President Trump is not a normal politician. The world is now wandering in a bleak and frightening danger zone.
On July 4, in a phone call with Ukraine’s President Zelensky, Mr Trump asked: ‘Volodymyr, can you hit Moscow? Can you hit St Petersburg too?’
Mr Zelensky replied: ‘Absolutely. We can if you give us the weapons.’
This is not quite true, by the way. Ukraine could not hit Moscow with US missiles at the time, unless it also had the help of US troops and experts. If this thing happened, Russia would view it as an American (and Nato) attack on Moscow. I do not know where that would end. It would be better not to start it.
Should we be afraid that it might happen? It is reasonable.
Mr Trump has flattened or broken many of the restraints which normally keep US presidents from becoming despots or global megalomaniacs. Almost everyone who ought to stand up to him is now afraid of him.
He veers crazily from one policy to another, and the fact that we have now been told that the plan to bomb Moscow is off does not comfort me.
Mr Trump grows keener on war every day. He could, if he wished, have stopped Israel bombing Tehran. He could, if he wished, halt the nightmare Israeli war in Gaza.

Donald Trump talks to Ukrainian president Volodymyr Zelensky at the Nato summit in The Hague last month

On July 4, in a phone call with Mr Zelensky, the US President asked: ‘Volodymyr, can you hit Moscow? Can you hit St Petersburg too?’
He must know that his stealth bombing of Iran failed in its main aim. Iran still has a nuclear programme, so he will soon have to decide whether to do it again.
This is all so stupid. Anyone who was really concerned about Ukraine and its people would be trying to end the war, not to expand it. Darkness is closing in on President Zelensky. Ukraine has suffered appalling casualties, still secret. The country is entangled in corruption scandals even greater than normal.

# Apply what you read:
1 - Which two cities did Mr Trump ask about hitting in the July 4 phone call, according to the text on President Trump and Ukraine?
2 - In one to three sentences, explain why the text on President Trump and Ukraine calls Mr Zelensky's reply "not quite true".

# Data supplied:

Crystal & Space group & Case & Method & Remark & Result & measured \\
\hline
Ga$_2$EuS$_2$Se$_2$ & Pm & - & DFT-PBE & - & shortest Se nearest-neighbour distance 2.411 Å; maximum first-shell Se–neighbour separation r$_{max}$ 2.483 Å & - \\
AlInO$_3$ & C2/m & uniaxial strain ε = +4.5% along [001] & MACE-MPA-0+D3(BJ) (machine-learned potential) & - & strain energy E$_s$ 15.04 meV per atom; applied uniaxial stress (σ > 0 for tension) 8.972 GPa & - \\
SnSiO4 & P21/c & at 2.5 GPa & DFT-PBEsol & - & mean atomic volume 10 Å3/atom & - \\
CuAu-ordered Ga2AsSb & P-4m2 & +3% biaxial strain in the (001) plane & DFT (r2SCAN) & - & mean atomic volume 27 Å3/atom & - \\
zinc-blende Sn$_{0.5}$Ge$_{0.5}$ & - & uniaxial strain ε = +0.5% along [111] & DFT-PBE & - & mean atomic volume 30 Å3/atom & - \\
In$_4$NP$_2$As & R3m & - & GFN1-xTB (tight binding) & - & single-crystal elastic constant C44 8.87 GPa & - \\
nickel(II) oxide (NiO) & Fm-3m & - & MACE-MPA-0 (machine-learned potential) & - & B$_0$ 199 GPa & bulk modulus 170.4 GPa (rhombohedrally distorted rock salt, single crystal, single-crystal x-ray diffraction under pressure) \\
Ni$_7$Co$_2$Fe$_3$ & P-4m2 & +1.2% (001) biaxial strain & PW91 & - & net magnetic moment μ 1.3 μB per atom & - \\
NbSe2 & - & sheet & PET-MAD-S 1.6 (machine-learned potential) & - & lowest Γ-point phonon frequency excluding acoustic modes (imaginary reported as negative) 109.2 1/cm & - \\
Zr$_2$TiHfO$_8$ & I-42m & (001)-plane biaxial strain: +2.25%, cell clamped out of plane & DFT (r2SCAN) & - & static k value 41 & - \\
AgCuO & Cmme & - & PBE+D3 & - & theoretical E$_g$^dir 0.253 eV & - \\
AlInCu$_2$O$_4$ & P-3m1 & - & vdW-DF-C09 & doubtful & hole effective mass m$_h$* harmonically averaged over directions 3.528 mₑ & - \\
Computed values

Crystal & Symmetry & Theory & Mass per unit volume [g/cm³] & Average nearest-neighbor distance [Å] & Unit-cell parameter a [Å] & Lattice constant c [Å] & Average Zr-site bond length (14 nearest neighbors) [Å] \\
\hline
Zr2NiAu & P4mm & DFT (r2SCAN) & 9.983 & 2.773 & 3.379 & 6.383 & 3.109 \\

| formula | space group | case | method | result | experiment |
|---|---|---|---|---|---|
| BiSeI (bismuth selenide iodide) | No. 62 | bromine substituting for iodine, 1 of 8 replaced | PBE0@PBE | computed max. energy gap near E$_F$ 2.868 eV; computed energy gap between occupied and unoccupied states 2.868 eV | undoped BiSeI (SbSI type, Pnma): band gap = 1.32 eV |
| CN$_3$Ti$_6$V$_2$ | No. 8 | - | r²SCAN | density of states within about 0.4 eV of the Fermi energy 0.615 states/eV per atom | - |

First-principles data

BEEF-vdW gives Fe₂Si (P4/mmm) a DOS within ~0.2 eV of E_F of 0.648 states/eV per atom, a DOS spin polarization near E_F of 34.08 % and a largest atomic spin magnetic moment of 2.636 μ_B.

TASK gives Ir₃Zn₇ (C2/m) a DOS within ~0.2 eV of E_F of 0.252 states/eV per atom.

DFT results

## CdZn2SSe2 (space group P3m1, trigonal)
GW (G0W0@PBE) results
computed energy gap: 1.95 eV

## NiCuAl2 (space group P4/mmm, tetragonal), +1.2% biaxial strain in the (001) plane
DFT (PBEsol) results
computed energy gap: 0.00 eV

## ScInN2 (space group P-3m1), +2.4% uniaxial strain along [0001], other dimensions held
DFT (PBE) results
computed energy gap: 0.61 eV

## ordered Mg0.25Cd0.5Zn0.25S (space group P3m1, trigonal), +2% uniaxial strain along [1-100]
HSE06@PBE results
computed energy gap: 2.42 eV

Within r2SCAN+rVV10 with HSE06 band edges, Ni(111) on CaF2(110) (fluorite structure) is found to have an electron barrier of 4.32 eV.
Within r2SCAN+rVV10 with HSE06 band edges, the CaAl₄O₇(110) [C2/c]/ZrO₂(110) [P2₁/c] interface is found to have a valence offset (film less substrate) of -0.10 eV and a conduction offset (film less substrate) of 0.58 eV.
Pm-3m Ca3BiN(100) on C2/m Y2Si2O7(010) was studied in r2SCAN+rVV10, where its work of separation equals 1.44 J/m², its shortest distance across equals 2.08 Å and its interface dipole equals 0.17 eV.
a Pt(111) coating on ZnAl₂O₄(001) (spinel structure) was studied in r2SCAN+rVV10 with HSE06 band edges, where its electron barrier equals 3.24 eV.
Calculated properties

| Compound | System | Method | Remark | Result |
|---|---|---|---|---|
| non-crystalline InGaZnO4 | O atom (bonded to 1 In, 2 Ga and 1 Zn; 2.57 Å from the defect) at interstitial H (charge -1; as H on metal; nearest metals Zn at 1.6 Å, Zn at 1.7 Å, Ga at 2.5 Å, Ga at 2.8 Å and In at 3.5 Å) | LAK on r2SCAN geometries | such values missed their lab check; a learned potential made the glass; usually not the lowest form at this charge; includes a lasting rearrangement of the glass | oxygen-17 quadrupolar coupling C_Q 2.52 MHz |
| amorphous SiO2 with 4.1 OH per nm² | band of the antisymmetric C-H stretch of CH2 bonded to C and N (2 modes per cell) at the reacting site before the step O-H* + O-Hf(NEtMe)3* → (O)2Hf(NEtMe)2* + HNEtMe (earlier: Hf(NEtMe)4 binds at O-H and loses NEtMe as HNEtMe), 1.5 nm² cell | rev-vdW-DF2 | one small patch, and a learned potential made the glass | d_avg of the bonds involved in the stretching mode 1.111 Å |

# Results by task:
1 - Moscow and St Petersburg.

2 - Mr Zelensky said Ukraine could hit the cities if it were given the weapons. The text says that Ukraine could not hit Moscow with US missiles at the time unless it also had the help of US troops and experts.